Step 8: Test integrated solution prior to launch

You will want to launch with a limited number of recipients in a small market segment to test everything thoroughly including accuracy of payment, delivery times, FX rates, reporting, etc. Please allow 6-8 weeks for comprehensive testing depending on your audience size, number of currencies/countries and the complexities of your legacy systems.

Step 9: Launch with the chosen Payment Processor

Once you are 100% satisfied with test results, you can coordinate a full launch with your Payment Processor. It is advisable to communicate your launch plan with all stakeholders including your internal teams (technology, finance, sales and marketing) as well as external teams (recipients, investors, bank partners, etc.). Your launch plan should include launch date, Payment options and frequently asked Q&As (TIP: your Payment Processor should be able to help you with this).

Step 10: Repeat steps 3-9 for each new Payment Processor

Your efforts have paid off and now you are ready to rinse and repeat the same process all over again until you have global coverage with all relevant payment types!

Step 11: Consolidate Reports

As you add more than one Payment Processor, you will discover that each partner will have a different set of reports with varying data field names and sizes as well as different cutoff times.

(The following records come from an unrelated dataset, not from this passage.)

rhombohedral AgBiSe2 (R-3m), +3% uniaxial strain along [0001] by PBE → average transverse strain -0.945 %
MgO4Sn3 (Cm, #8), -1.2% uniaxial strain along [001] by PBE+D3(BJ) → average transverse strain 0.182 %
corundum-type dititanium trioxide (R-3c, #167), +1% uniaxial strain along [0001] by PBEsol → average transverse strain -0.321 %
MgO4Zn3 (P3m1, #156), +1% uniaxial strain along [0001] by PBEsol → average transverse strain -0.322 %
zinc silicon nitride (ZnSiN2) (P3m1, #156), -0.5% uniaxial strain along [0001] by PBEsol → average transverse strain 0.104 %
hafnium zirconate (HfZrO4) (I4_1/a, #88), -2.4% uniaxial strain along [001] by PBEsol → average transverse strain 0.282 %
BO4V (I-4, #82), -0.8% uniaxial strain along [110] by PBEsol → average transverse strain -0.077 %
TiZrS4 (P3m1), -1.5% uniaxial strain along [11-20] by PBE+D3(BJ) → average transverse strain 0.278 %
HfO6Pb2Ti (P4mm, #99), +1% uniaxial strain along [001] by PBEsol → average transverse strain -0.245 %
HfN2W (P-6m2, #187), +1.5% uniaxial strain along [1-100] by r2SCAN → average transverse strain -0.497 %
HfO4W (P4/mmm, #123), +0.75% uniaxial strain along [001] by PBEsol → average transverse strain -0.141 %
Mo2NbS8W (P3m1, #156), -0.75% uniaxial strain along [1-100] by PBE+D3(BJ) → average transverse strain 0.140 %
BaCrSb2 (I4/mmm, #139), +0.8% uniaxial strain along [001] by PBEsol → average transverse strain -0.252 %
BiCuOSe (P4/nmm, #129), -1.6% uniaxial strain along [100] by PBE (remark: doubtful) → average transverse strain 0.680 %
Hf4S2Se3Te3 (P3m1, #156), +1% uniaxial strain along [1-100] by PBE+D3(BJ) → average transverse strain -0.206 %
Au4BiIn (R3, #146), +1.5% uniaxial strain along [0001] by PBEsol → average transverse strain -0.616 %
LaPt5 (P6/mmm, #191), -1.6% uniaxial strain along [1-100] by r2SCAN → average transverse strain 0.530 %
Al2AsSb (P3m1, #156), +1% uniaxial strain along [1-100] by LDA → average transverse strain -0.249 %
aluminum(III) oxide (Al2O3) (R-3, #148), -1% uniaxial strain along [0001] by PBEsol → average transverse strain 0.133 %
ScTlMo2O8 (P-3m1), +1.2% uniaxial strain along [0001] by PBEsol → average transverse strain -0.171 %
INaSiSr2 (P4mm, #99), -1% uniaxial strain along [001] by PBEsol → average transverse strain 0.037 %
hcp Zn (P63/mmc), -1% uniaxial strain along [0001] by PBEsol → average transverse strain 0.124 %
Ge7Pb (P3m1, #156), +1% uniaxial strain along [0001] by PBE → average transverse strain -0.158 %
C2NbZr (R-3m, #166), +1.5% uniaxial strain along [0001] by PBE → average transverse strain -0.345 %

We ran r2SCAN+U on Cr₃W(PO₄)₆ (P1) and found that its 2p orbital population per O atom (occupied states) is 5.0 and its DOS-weighted average of E − E_VBM over occupied O 2p states is -3.45 eV.

When Ta₅AlB₂ (I4/mcm) is calculated with r²SCAN, the average Bader volume of Ta is 15.8 Å3, the average Bader volume of Al is 13.9 Å3 and the average Bader volume of B is 11.2 Å3.

We ran r2SCAN+rVV10 shifted to the HSE06 gap on nitronium hexafluoroantimonate (Cmmm) and found that its direct-transition absorption onset at α = 1 × 10⁴ cm⁻¹ is 6.29 eV, its calculated onset–gap separation (E_onset − E_gap) is 0.20 eV, its direct-transition absorption onset at α = 10 × 10⁴ cm⁻¹ is 6.38 eV, its absorption coefficient at 589 nm from direct transitions is 0.00 per μm and its ideal solar cell efficiency η (thickness L = 0.5 μm, direct absorption) is 0.0 %.

When the Mössbauer hyperfine parameters of 189Os in K₃NaOs₂O₉ (P6₃/mmc) is calculated with r²SCAN, the Os isomer shift relative to a ¹⁸⁹Ir source is -1.98 mm/s.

It is extremely important that you spend the technical resources necessary upfront to consolidate all reports into one, easy to digest format for your finance and treasury team in order to make it easier for them to reconcile all Payments on a monthly, quarterly or annual basis.

Step 12: Survey your audience periodically to ensure that you are meeting their payment needs

Although your launch plan may have gone without a hitch, it is still a good idea to survey your recipients periodically to ask them about their experience with your Payments and to solicit feedback on ways to improve the process. Make sure to communicate these findings with your Payment Processors regularly (at least quarterly).

Step 13: Review each Payment Processor annually and adjust as needed

Regulations change and new Payment Processors with better, more flexible and lower cost Payment options pop up all the time so keep your options open and continuously be on the lookout for new disruptions that your Payment platform might benefit from. It is also a good idea to always have a backup plan with redundancy so that your whole business is not dependent on only one Payment Processor.

Creating an ideal payment platform is not fast nor easy but, given enough time and resources and following the above 12 steps, you can eventually build a great network of Payment Processors that if maintained properly, could help you expand globally and scale up while offering a better user experience to your recipients.

Alternatively, you can simply partner with a Payment Gateway such as ZED Network and be introduced to a number of pre-screened Payment Processors that you can launch with a single integration, thus saving you an enormous amount of time and technical resources.

ZED also provides you with valuable services like data validation, consolidated reporting and optional KYC services at nominal costs which are often offset by the savings you realize from pre-negotiated fees charged by Payment Processors based on ZED’s aggregate client volume.

Whichever option you choose, to build your own payment network or partner with a Gateway like ZED, your business will surely benefit from enhancing your payment options and offering your recipients multiple payment options to choose from.